Spicy sweets aren't exactly new: Look on any trendy dessert or cocktail menu and you'll likely find a concoction that melds chili peppers with sugar. Whether you like a bit of jalapeno in your margarita or a dusting of chili powder on your dark chocolate, the combo can make for a bracing, and addictive, sensation. But if you're ready to experience the most extreme, try-it-if-you-dare result of what happens when sweet meets spicy, head to a certain ice cream shop in a popular East Coast beach town for a scoop of their signature super-fiery ice cream.
Photo courtesy of Instagram/@FoodRepublic.
The Ice Cream Shop in Rehoboth Beach, Delaware has been dishing out Ghost Pepper Ice Cream for a few summers now, but its success is more than a passing fad. The ice cream, made with the world’s hottest pepper, the ghost pepper, features African vanilla ice cream mixed with strawberry sauce and a combination of various hot sauces, including the aforementioned ghost pepper. The ghost pepper measures 1 million in Scoville units of heat: That’s a lot of heat, when you imagine your typical Tabasco scores in at around 2,500 units.
Just how popular IS this ghost pepper ice cream? Owner Chip Hearn tells The Feast that hundreds of thousands of people a year stop by for a taste.
“We have free tastes of all flavors at all times, and 50 a day come and taste the ice cream or the ghost milkshake,” he says. And how hot is it? Well, your heat threshold IS subjective, but not as bad as you may think: “Because it contains all that milk and cream and sugar it’s not going to be as much heat as it COULD be. You’ll feel it,” says Hearn, "but not as much as people think.” Still, the heat is taken very seriously: You have to be 18 to try it, says Hearn, and you will get carded. Yes, at an ice cream shop. Customers even have to sign a waiver before tasting the ice cream.
Hearn, who says that his business gets a great deal of traffic from destination tourism—i.e. people come to the boardwalk specifically for salt water taffy and ghost pepper ice cream—was inspired by some destination ice cream tourism of his own “There was once a company down in Carolina that did an ice cream that was so hot, no one could eat it, and we stopped in and tried it," says Hearn. "I wanted to make something that would knock your butt but wouldn’t KILL you. I added three ghost hot sauces, and then a ghost pepper mash—four kinds of ghost!—as a base with a very strong butter fat!” The original recipe was actually a Scorpion pepper ice cream, but ghost pepper has been much more popular (and digestible).
As for those waivers: Any food with the level of heat found in a ghost pepper can be risky if you eat too much of it. An article in The New York Post last year even went so far as to say the peppers can be lethal. But is that really something you need to worry about? Chances are, no: “The article said three pounds could be lethal to someone of 150 pounds. Three pounds of ghost peppers means that you would have to eat over 150 peppers! Your stomach and mouth are going to stop you well before you reach that point,” Mason Day, agricultural scientist and cofounder of the social gardening app GrowIt, told The Feast.
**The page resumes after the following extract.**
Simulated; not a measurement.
{"formula": "BiMnRhO6", "space_group": "P4_2nm", "property": "relaxed structure and formation energy", "method": {"name": "r²SCAN+U (U = 1.7 eV on Mn)", "program": "dft", "known_error": "On oxides and halides with a U in our tests, it missed measured formation enthalpies by 0.03 eV per atom and volumes by 1% on average. Its competing phases and elements may have used any of our builds. Put on one zero, their energies agreed within 0.13 meV per atom in nine of ten, but about one magnetic run in fifty ended in another state."}, "notes": ["A learned potential took the relaxation's first steps, and DFT finished it. No distortion of lower symmetry was looked for, except any that an order of spins or orbitals brings, so the crystal may be unstable against one.", "The values with spin–orbit coupling rest on a further run, with no atom moved and the spins started along c. All the others leave it out. In our tests on four compounds of Pb, formation energies lay 0.12 eV per atom below measured enthalpies on average without the coupling, and 0.03 below with it.", "The hull is built from a list of measured and predicted phases of these elements, in the same method. Most of those were relaxed by a learned potential and then loosely by DFT, which in a few left the potential's cell as it was.", "The energies of the metals with a U, and of O₂, F₂ and Cl₂, each have a shift that is fitted to measured formation enthalpies.", "The states at the Fermi level are averaged over about 0.1 eV.", "A label such as O1 counts that element's sites, in the structure's order.", "The formation energy is relative to rhombohedral Bi, Mn's fitted energy, fcc Rh and O₂'s fitted energy.", "Our list of phases has no other structure of this formula, so none was compared.", "r²SCAN+U can choose the wrong magnetic order, or give one to a crystal that really has none."], "caution": "Some of these results are doubtful; see the notes after them.", "values": {"formation_energy_eV_per_atom": -1.268, "energy_above_hull_meV_per_atom": 114, "band_gap_eV": 0.0, "states_at_fermi_level_per_eV_per_atom": 0.47, "unenhanced_sommerfeld_coefficient_mJ_per_K2_per_mol_of_atoms": 1.11, "density_g_per_cm3": 7.52, "volume_Å3_per_atom": 11.35, "magnetic_order": "ferromagnetic", "kind_of_order_is_decided_in_this_method": true, "net_moment_μB_per_formula_unit": 3.0, "formation_energy_with_spin_orbit_eV_per_atom": -1.217, "band_gap_with_spin_orbit_eV": 0.0, "states_at_fermi_level_with_spin_orbit_per_eV_per_atom": 0.46, "dimensions_of_bonding": 3, "is_polar": true, "nearest_neighbours_Å": {"Mn–O": 1.92, "Rh–O": 1.99, "Bi–O": 2.11}, "neighbours": {"Bi": "6 O (2 at 2.11 and 4 at 2.12 Å) [BiO₆ octahedron, angles 76 to 103°]", "Mn": "6 O (2 at 1.92 and 4 at 1.96 Å) [MnO₆ octahedron, angles 76 to 101°]", "Rh": "6 O (4 at 1.99 and 2 at 2.02 Å) [RhO₆ octahedron, angles 71 to 102°]", "O1": "1 Mn at 1.92 Å, 1 Rh at 2.02 Å and 1 Bi at 2.11 Å", "O2": "1 Mn at 1.96 Å, 1 Rh at 1.99 Å and 1 Bi at 2.12 Å", "O3": "1 Mn at 1.96 Å, 1 Rh at 1.99 Å and 1 Bi at 2.12 Å"}, "shortest_distances_of_other_pairs_Å": {"Bi–Rh": 3.13, "Bi–Mn": 3.14, "Mn–Rh": 3.16}, "lowest_mixture_of_other_formulas": [{"formula": "Bi3Mn3O11", "space_group": "Pn-3", "share_of_atoms": 0.63, "formation_energy_eV_per_atom": -1.637, "structure_is_by_analogy": true}, {"formula": "RhO2", "space_group": "P4_2/mnm", "share_of_atoms": 0.333, "formation_energy_eV_per_atom": -1.055, "structure_is_from": "the Materials Project"}, {"formula": "O2", "share_of_atoms": 0.037}], "energy_above_that_mixture_meV_per_atom": 114}, "structure": {"cell": {"a": 4.656, "c": 9.428}, "sites": [["Bi", "2a", 0, 0, 0], ["Mn", "2a", 0, 0, 0.3328], ["Rh", "2a", 0, 0, 0.6678], ["O", "4c", 0.179, 0.179, 0.4942], ["O", "4c", 0.2019, 0.2019, 0.825], ["O", "4c", 0.198, 0.198, 0.1776]], "relaxed_in": "r²SCAN+U (U = 1.7 eV on Mn)", "before_relaxation": {"source": "a calculated one from the Alexandria database", "space_group": "P4_2nm", "cell": {"a": 4.789, "c": 9.585}, "sites": [["Bi", "2a", 0, 0, 0], ["Mn", "2a", 0, 0, 0.3341], ["Rh", "2a", 0, 0, 0.668], ["O", "4c", 0.178, 0.178, 0.4963], ["O", "4c", 0.1954, 0.1954, 0.8194], ["O", "4c", 0.2021, 0.2021, 0.1772]]}}, "notes_on_the_results": {"notes": ["Through its 6 O, Bi shares edges with 1 Mn and 1 Rh, and corners with 4 Mn and 4 Rh. Through its 6 O, Mn shares edges with 1 Bi and 1 Rh, and corners with 4 Bi and 4 Rh. Through its 6 O, Rh shares edges with 1 Bi and 1 Mn, and corners with 4 Bi and 4 Mn.", "Occupations of the d shells' natural orbitals, out of 1 for each spin, with U = 1.7 eV on Mn: Mn, majority 0.99 × 3, 0.63, 0.56 and minority 0.26, 0.24, 0.12, 0.11, 0.06.", "The electrons with a U may settle in several states, and this is the lowest that a search found in this cell.", "The crystal comes out as a metal with its U, which suits insulators: a U favours moments, and an order of charges or orbitals that would open a gap can be missed."]}, "run_times": {"relaxation_and_ground_state": ["The learned potential PET-OMat, first guess at the structure, which DFT may not use (18 atoms): 9 s on 4 vCPUs (AMD EPYC).", "r²SCAN+U single point, 20 runs (18 atoms): from 9 s (32 k-points, spin-polarised, light settings) to 98 s (128 k-points, spin-polarised, light settings) on 4 vCPUs (Intel Xeon), summing to 17 min.", "r²SCAN+U single point, 14 runs (spin-polarised): from 20 s (36 atoms, 75 k-points, light settings) to 2.2 min (36 atoms, 243 k-points) on 16 vCPUs, summing to 9.4 min.", "r²SCAN+U search for the lowest filling of the orbitals, 2 runs (18 atoms, spin-polarised, light settings): 28 s (16 k-points) and 6.1 min (18 k-points) on 4 vCPUs (Intel Xeon).", "r²SCAN+U relaxation, 6 runs (spin-polarised): from 29 s (18 atoms, 192 k-points, 5 steps) to 80 s (18 atoms, 432 k-points, 6 steps) on 16 vCPUs, summing to 5.0 min.", "r²SCAN+U single point with band energies, 3 runs (18 atoms, 486 k-points, spin-polarised): from 16 s (bands at 6 k-points) to 33 s (bands at 121 k-points) on 16 vCPUs, summing to 73 s.", "r²SCAN+U single point with density of states (18 atoms, 147 k-points, 1,176-point k-mesh for the density of states, spin-polarised): 28 s on 16 vCPUs (AMD EPYC).", "r²SCAN+U+SOC single point with density of states (18 atoms, 147 k-points, 1,176-point k-mesh for the density of states): 75 s on 16 vCPUs (Intel Xeon).", "Together these used 6.2 vCPU-hours."]}}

If you can’t get your hands on ghost pepper ice cream, you can get your sweet-spicy fix in other delicious ways: Brooklyn-based cult favorite Ample Hills Creamery makes a Mexican Hot Chocolate variety that mixes dark chocolate with Saigon cinnamon and ground chili flakes, and Steve’s Ice Cream offers a similar concept, Mexican Chili Chocolate, made with dark Mexican chocolate mixed with cayenne and guajillo chilis.